When done, click Download Report to save the .docx file.

Download the corrections log

Click Download Corrections to export all relabelling and invalidation actions from this session as a CSV file. Save this alongside the report for archiving. You can replay it next session using Import corrections in the Validate panel.

Chlorophyll map options

The chlorophyll map shows surface chlorophyll concentrations at each AlgAware station. Four data sources are supported. The selected source (chosen in the Chlorophyll source dropdown in the Report panel) is used both in the interactive map on the Maps tab and in the report.

FerryBox

Source: Continuous chlorophyll sensor data from the FerryBox system, read from CSV files in your FerryBox Data Path.
How it is calculated: The FerryBox timestamp closest to each IFCB sample time is matched, and the mean chlorophyll value is computed per station.
Unit: Relative fluorescence (sensor-dependent, not analytically verified).
Availability: Data are normally available immediately after the cruise.
Best for: A quick spatial overview directly after the cruise when no laboratory data are yet available.

CTD (0–20 m)

Source: SeaBird CTD fluorescence profiles from .cnv files loaded in the CTD tab.
How it is calculated: All depth samples from 0–20 m are extracted from each CTD cast and averaged per station (compute_ctd_chl_avg()). If a station has multiple casts (e.g. two instruments or an upcast alongside a downcast), upcasts are discarded and the deepest downcast per date is kept.
Unit: CTD fluorescence in nominally µg/L — a relative chlorophyll signal, not analytically verified Chl-a.
Availability: Data are normally available immediately after the cruise.
Best for: Spatial overview when FerryBox data are unavailable but CTD profiles exist, and as a depth-resolved complement to bottle data.

LIMS bottle (0–20 m)

Source: Discrete Niskin bottle samples analyzed in the laboratory.
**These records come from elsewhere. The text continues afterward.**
Calculated properties

When Li2Ba6Pb3(P4O13)2(P2O7)2 (P-1) is calculated with DFT (r2SCAN), the electrons per atom (filled shells, P 3p) is 1.1, the band centre from the valence band top (filled shells, P 3p) is -5.50 eV, the electrons per atom (filled shells, O 2p) is 5.1 and the band centre from the valence band top (filled shells, O 2p) is -2.96 eV.

When Mn2SnF8 (C2/m) is calculated with r²SCAN+U, the electrons per atom (filled shells, F 2p) is 5.7 and the band centre from the valence band top (filled shells, F 2p) is -4.17 eV.

When Na2PdH4 (I4/mmm) is calculated with DFT (r2SCAN), the electrons per atom (filled shells, Pd 4d) is 9.3, the band centre from the valence band top (filled shells, Pd 4d) is -1.51 eV, the electrons per atom (filled shells, H 1s) is 1.3 and the band centre from the valence band top (filled shells, H 1s) is -2.19 eV.

When Ti3NbGa2C2 (P3m1) is calculated with DFT (r2SCAN), the electrons per atom (filled shells, Ti 3d) is 2.8, the band centre from the Fermi level (filled shells, Ti 3d) is -2.31 eV, the electrons per atom (filled shells, Nb 4d) is 4.1, the band centre from the Fermi level (filled shells, Nb 4d) is -2.87 eV, the electrons per atom (filled shells, Ga 4s) is 1.2 and the band centre from the Fermi level (filled shells, Ga 4s) is -5.91 eV.

We ran DFT (r2SCAN) on Hf6CoAs2 (P-62m) and found that its electrons per atom (filled shells, Hf 5d) is 3.1, its band centre from the Fermi level (filled shells, Hf 5d) is -2.07 eV, its electrons per atom (filled shells, Co 3d) is 7.8, its band centre from the Fermi level (filled shells, Co 3d) is -2.12 eV, its electrons per atom (filled shells, As 4s) is 1.5 and its band centre from the Fermi level (filled shells, As 4s) is -12.02 eV.

When YbMoO4Cl (P-1) is calculated with DFT (r2SCAN), the electrons per atom (filled shells, Yb 5d) is 1.1, the band centre from the valence band top (filled shells, Yb 5d) is -3.01 eV, the electrons per atom (filled shells, Yb 4f) is 13.1, the band centre from the valence band top (filled shells, Yb 4f) is -1.55 eV, the electrons per atom (filled shells, Mo 4d) is 3.4 and the band centre from the valence band top (filled shells, Mo 4d) is -4.39 eV.

When SrMgPt2In (I-4m2) is calculated with DFT (r2SCAN), the electrons per atom (filled shells, Pt 5d) is 9.3, the band centre from the Fermi level (filled shells, Pt 5d) is -3.15 eV, the electrons per atom (filled shells, In 5s) is 1.5, the band centre from the Fermi level (filled shells, In 5s) is -5.94 eV, the electrons per atom (filled shells, In 5p) is 2.5 and the band centre from the Fermi level (filled shells, In 5p) is -3.24 eV.

When Cs3Hg2SnBr9 (P-3m1) is calculated with r²SCAN+rVV10, the electrons per atom (filled shells, Sn 5p) is 1.6, the electrons per atom (filled shells, Br 4p) is 5.6 and the band centre from the Fermi level (filled shells, Br 4p) is -2.79 eV.

When MgRhAu2 (P4/mmm) is calculated with DFT (r2SCAN), the electrons per atom (filled shells, Rh 4d) is 8.7, the band centre from the Fermi level (filled shells, Rh 4d) is -1.57 eV, the electrons per atom (filled shells, Au 5d) is 9.7 and the band centre from the Fermi level (filled shells, Au 5d) is -4.58 eV.

When Cs2Rb2CdAs2 (R-3m) is calculated with r²SCAN+rVV10, the electrons per atom (filled shells, As 4s) is 1.8, the band centre from the valence band top (filled shells, As 4s) is -9.20 eV, the electrons per atom (filled shells, As 4p) is 4.7 and the band centre from the valence band top (filled shells, As 4p) is -0.81 eV.

We ran DFT (r2SCAN) on Sc4NiZn3 (P4/mmm) and found that its electrons per atom (filled shells, Sc 3d) is 2.1, its band centre from the Fermi level (filled shells, Sc 3d) is -1.71 eV, its electrons per atom (filled shells, Ni 3d) is 8.9, its band centre from the Fermi level (filled shells, Ni 3d) is -2.05 eV, its electrons per atom (filled shells, Zn 3d) is 9.9 and its band centre from the Fermi level (filled shells, Zn 3d) is -7.26 eV.

When Sr3ScCrO6 (R-3c) is calculated with r²SCAN+U, the electrons per atom (filled shells, Sc 3d) is 1.3, the band centre from the valence band top (filled shells, Sc 3d) is -2.92 eV, the electrons per atom (filled shells, Cr 3d) is 4.1, the band centre from the valence band top (filled shells, Cr 3d) is -1.98 eV, the electrons per atom (filled shells, O 2p) is 5.2 and the band centre from the valence band top (filled shells, O 2p) is -2.52 eV.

Values are exported from LIMS as data.txt and loaded in the CTD tab.
How it is calculated: All bottle samples at depths ≤ 20 m are averaged per station (compute_lims_chl_avg()). Integrated hose samples (those with "-SLA_" in the sample number) are excluded from this calculation. If a station appears with slightly varying coordinates across rows, all rows are collapsed to a single map point.
Unit: Analytically measured Chl-a in µg/L (filtered and extracted, quality-controlled by the laboratory).
Availability: Laboratory results are typically available a few days after the cruise in delayed mode.
Best for: The highest-quality chlorophyll map once laboratory results are available.

LIMS hose (0–10 m)

Source: Hose (integrated) samples analyzed in the laboratory. The same LIMS data.txt export is used; rows where the sample number (SMPNO) contains "-SLA_" are identified as hose samples.
How it is identified: Hose samples represent a water-column integration over 0–10 m collected with a hose sampler rather than a discrete Niskin bottle.
How it is calculated: All hose samples at a station are averaged (compute_lims_hose_avg()). No depth filtering is applied because the hose already integrates the surface layer.
Unit: Analytically measured Chl-a in µg/L.
Availability: As for LIMS bottle — available in delayed mode a few days after the cruise.
Best for: Direct comparison with the regular phytoplankton microscopy monitoring, since microscope samples are also taken from the hose. This makes LIMS hose the most consistent chlorophyll reference for stations where standard monitoring is carried out.